** Action item **
In the text about communication between Erlang and external programs, which byte represents bar in the simple encoding/decoding scheme?

** Text under study **

========================================

December 9th Thursday

I found five ways to communicate between Erlang program and external program.

 

The following, all they are listed.

 

1. Ports

 

 

Erlang Program

 

First of all communication between Erlang and C must be established by creating the port. The Erlang process which creates a port is said to
be the connected process of the port. All communication to and from the port should go via the connected process. If the connected process terminates, so will the port (and the external program, if it is written correctly).

The port is created using the BIF open_port/2 with {spawn,ExtPrg} as the first argument. The string ExtPrg is the name of the external program, including any command line arguments. The second argument is a list of options, in this case only {packet,2}. This option says that a two byte length indicator will be used to simplify the communication between C and Erlang. Adding the length indicator will be done automatically by the Erlang port, but must be done explicitly in the external C program.

The process is also set to trap exits which makes it possible to detect if the external program fails.

-module(complex1).
-export([start/1, init/1]).

start(ExtPrg) ->
  spawn(?MODULE, init, [ExtPrg]).

init(ExtPrg) ->
  register(complex, self()),
  process_flag(trap_exit, true),
  Port = open_port({spawn, ExtPrg}, [{packet, 2}]),
  loop(Port).

Now it is possible to implement complex1:foo/1 and complex1:bar/1. They both send a message to the complex process and receive the reply.

foo(X) ->

  call_port({foo, X}).
bar(Y) ->
  call_port({bar, Y}).

call_port(Msg) ->
  complex ! {call, self(), Msg},
  receive
    {complex, Result} ->
      Result
  end.

The complex process encodes the message into a sequence of bytes, sends it to the port, waits for a reply, decodes the reply and sends it
back to the caller.

loop(Port) ->
  receive
    {call, Caller, Msg} ->
      Port ! {self(), {command, encode(Msg)}},
      receive
    {Port, {data, Data}} ->
          Caller ! {complex, decode(Data)}
      end,
      loop(Port)
 end.

Assuming that both the arguments and the results from the C functions will be less than 256, a very simple encoding/decoding scheme is employed where foo is represented by the byte 1, bar is represented by 2, and the argument/result is represented by a single byte as well.

encode({foo, X}) -> [1, X];

encode({bar, Y}) -> [2, Y].

decode([Int]) -> Int.

The resulting Erlang program, including functionality for stopping the port and detecting port failures is shown below.

-module(complex1).
-export([start/1, stop/0, init/1]).
-export([foo/1, bar/1]).

start(ExtPrg) ->
    spawn(?MODULE, init, [ExtPrg]).
stop() ->
    complex ! stop.

foo(X) ->
    call_port({foo, X}).
bar(Y) ->
    call_port({bar, Y}).

call_port(Msg) ->
    complex ! {call, self(), Msg},
    receive
 {complex, Result} ->
     Result
    end.

========================================

** Data extract **

First-principles data

compound & symmetry & system & theory & remark & result \\
\hline
amorphous InGaZnO4 of low density (5.53 g/cm³) & - & O atom (bonded to 2 Ga and 1 Zn; 3.08 Å from the defect) at an O vacancy holding two H (charge 0; as two H on metals; the missing O was bonded to 1 In, 1 Ga and 1 Zn; nearest metals Zn at 2.6 Å, In at 2.6 Å, Ga at 2.7 Å, Zn at 2.9 Å and Zn at 3.2 Å) & r2SCAN & such values missed their lab check; a learned potential made the glass & ¹⁷O NMR quadrupolar coupling parameter C_Q 5.19 MHz; EFG asymmetry parameter η 0.82 \\
Sn 2-atom cluster on α-cristobalite SiO$_{2}$(101) with 4.9 F per square nanometre & - & minimum-energy piled-up or vertical arrangement & r²SCAN+rVV10 & - & minimum intra-cluster Sn-Sn bond length 2.75 Å; d$_{min}$ to surface F 3.51 Å; Q$_{Bader}$ of the cluster 0.08 e; net spin magnetization of the cluster by Hirshfeld partitioning 1.9 Bohr magnetons; cluster adhesion energy referenced to the unrelaxed gas-phase cluster in its supported shape (positive means bound) 0.28 eV \\
gas-phase reaction PH2(OtBu) → PH2(OH) + Me2C=CH2 & - & - & transition-state theory on ωB97M-V//PBE0-D3(BJ) & not checked against measurements & log10 of the high-pressure-limit rate constant in s⁻¹ at 200 °C -10.5; log10 of the high-pressure-limit rate constant in s⁻¹ at 300 °C -6.1; log10 of the high-pressure-limit rate constant in s⁻¹ at 400 °C -3.0 \\
gaseous IrI2 & - & - & r²SCAN-D4//PBE0-D3(BJ) & spin-orbit coupling is treated only roughly & E(BS doublet) − E(quartet) 41.7 kJ/mol \\
NH$_{2}$/H-terminated Si(100)-(2×1) (one of each per dimer, all NH$_{2}$ on the same side of the dimer row) & - & C atom (in C5H8O2; bonded to 2 C and O) of reacted acetylacetone (enol) (inserted into a surface Si-Si bond), θ = 0.85 nm⁻² & HSE06 ΔSCF on r²SCAN+rVV10 geometries & other products may be lower & C 1s core-electron binding energy (CEBE) from the adsorbate-free substrate's vacuum level on a scale anchored to one measured line 290.40 eV \\
CH$_{3}$C(CH$_{3}$)CH$_{3}$* → CH$_{3}$CCH$_{3}$* + CH$_{3}$* on N/Ti-terminated TiN(100) & - & - & rev-vdW-DF2 & this method missed its lab check & activation energy from the adsorbed reactant 2.08 eV \\
boron nitride (BN) & F$\bar{4}$3m & 90° Shockley partial dislocation, b = 1/6⟨112⟩, line direction ⟨110⟩, slip plane (111), lowest-energy core found, periodic dislocation dipole, core separation 12 Å & r2SCAN & not checked against measurements & length of the most compressed B-N bond, N core 1.48 Å; max. B-N bond length, N core 1.69 Å \\
wurtzite Al$_{0.75}$Sc$_{0.25}$N alloyed with Ga at 16.7% of the cation sites & - & no applied stress, one SQS realization with cell contents Al$_{28}$Sc$_{12}$Ga$_{8}$N$_{48}$ & PBEsol & - & c-axis longitudinal speed of sound under open-circuit conditions 8.52 km/s \\
gaseous IrBr(CO)2 & - & name: bromodicarbonyliridium & binary-encounter-Bethe (BEB) theory on Hartree-Fock orbitals with an ωB97M-V threshold & not checked against measurements; Hartree-Fock's electronic state may differ from DFT's & 10 eV total electron ionisation (EI) cross-section 0.0919 Å²; 12 eV total electron ionisation (EI) cross-section 0.615 Å²; 15 eV total electron ionisation (EI) cross-section 2.25 Å²; 20 eV total electron ionisation (EI) cross-section 4.88 Å²; 30 eV total electron ionisation (EI) cross-section 9.12 Å²; 50 eV total electron ionisation (EI) cross-section 12.8 Å² \\
NiAl & Pm-3m & C migration by the interstitial mechanism, at the highest saddle for diffusion in three dimensions, C next to 2 Ni and 2 Al & r2SCAN & rough, from a coarse k-mesh & trace of the relaxation volume tensor 10.5 Å3 \\
dissociative electron attachment to gas-phase TaCl$_{2}$(OH) yielding Cl⁻ and TaCl(OH) & - & - & ωB97M-V//ωB97X-D3(BJ) & not checked against measurements; a ground state's spin is unsure; spin-contaminated & thermochemical reaction threshold ΔE(0 K) 1.48 eV \\
In⁺ formation from In(OAc)⁺ via OAc loss in the gas phase & - & - & ωB97M-V//ωB97X-D3(BJ) & not checked against measurements & energy change on dissociation at 0 K 1.39 eV \\
Al(CH$_{3}$)$_{3}$Br* → Al(CH$_{3}$)$_{2}$Br* + CH$_{3}$* on W(110) & - & - & harmonic transition-state theory on RPBE//rev-vdW-DF2 & a bond is so stretched that an adsorbate may be little more than its pieces; a reactant or product has no intact minimum & base-10 logarithm of the forward reaction rate constant in s⁻¹ at 200 °C 12.4; base-10 logarithm of the forward reaction rate constant in s⁻¹ at 300 °C 12.5; base-10 logarithm of the forward reaction rate constant in s⁻¹ at 400 °C 12.5 \\
solid W(C5Me5)(C4H6)(NO) (C4H6 has SMILES C=CC=C) & - & P21/c molecular solid, 4 f.u. in each primitive cell, hypothetical packing borrowed from the analogous molybdenum compound & r²SCAN-D4//rev-vdW-DF2 & the same calculation in rev-vdW-DF2 missed its lab check on differences between like compounds & electronic sublimation energy (no vibrational corrections) 109.7 kJ/mol; Δ$_{sub}$H at 298 K (approximated by static Δ$_{sub}$E − 2RT) 104.8 kJ/mol; D4 London dispersion contribution to the sublimation energy (no vibrations) 62.7 kJ/mol \\
clean (110)-oriented RuAl surface & - & C atom (bonded to 3 H and Si; one of 3 alike) of intact adsorbed SiMe3(OMe), θ = 1.00 nm⁻² & PBEsol ΔSCF on r²SCAN+rVV10 geometries & its lab check passed, but had no case like this; at best metastable, as a reacted form is lower; the hole is probably overscreened in this small cell; a charge-transfer final state, so the main line may lie higher & C 1s core-level binding energy relative to E$_{F}$ (calibrated against one experimental peak) 285.22 eV \\
tantalum(V) nitride (Ta$_{3}$N$_{5}$) & Cmcm & W interstitial (W$_{i}$) & HSE06 & a lower state may be missing; spin-orbit coupling matters here, and is left out; less sure for a partly filled d or f shell; a charge may not be stable; this method missed its lab check & charge-state transition level (5+/4+) referenced to the VBM 1.20 eV; charge-state transition level (5+/4+) under the CBM 1.07 eV \\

========================================

** Answer box **
The byte 2.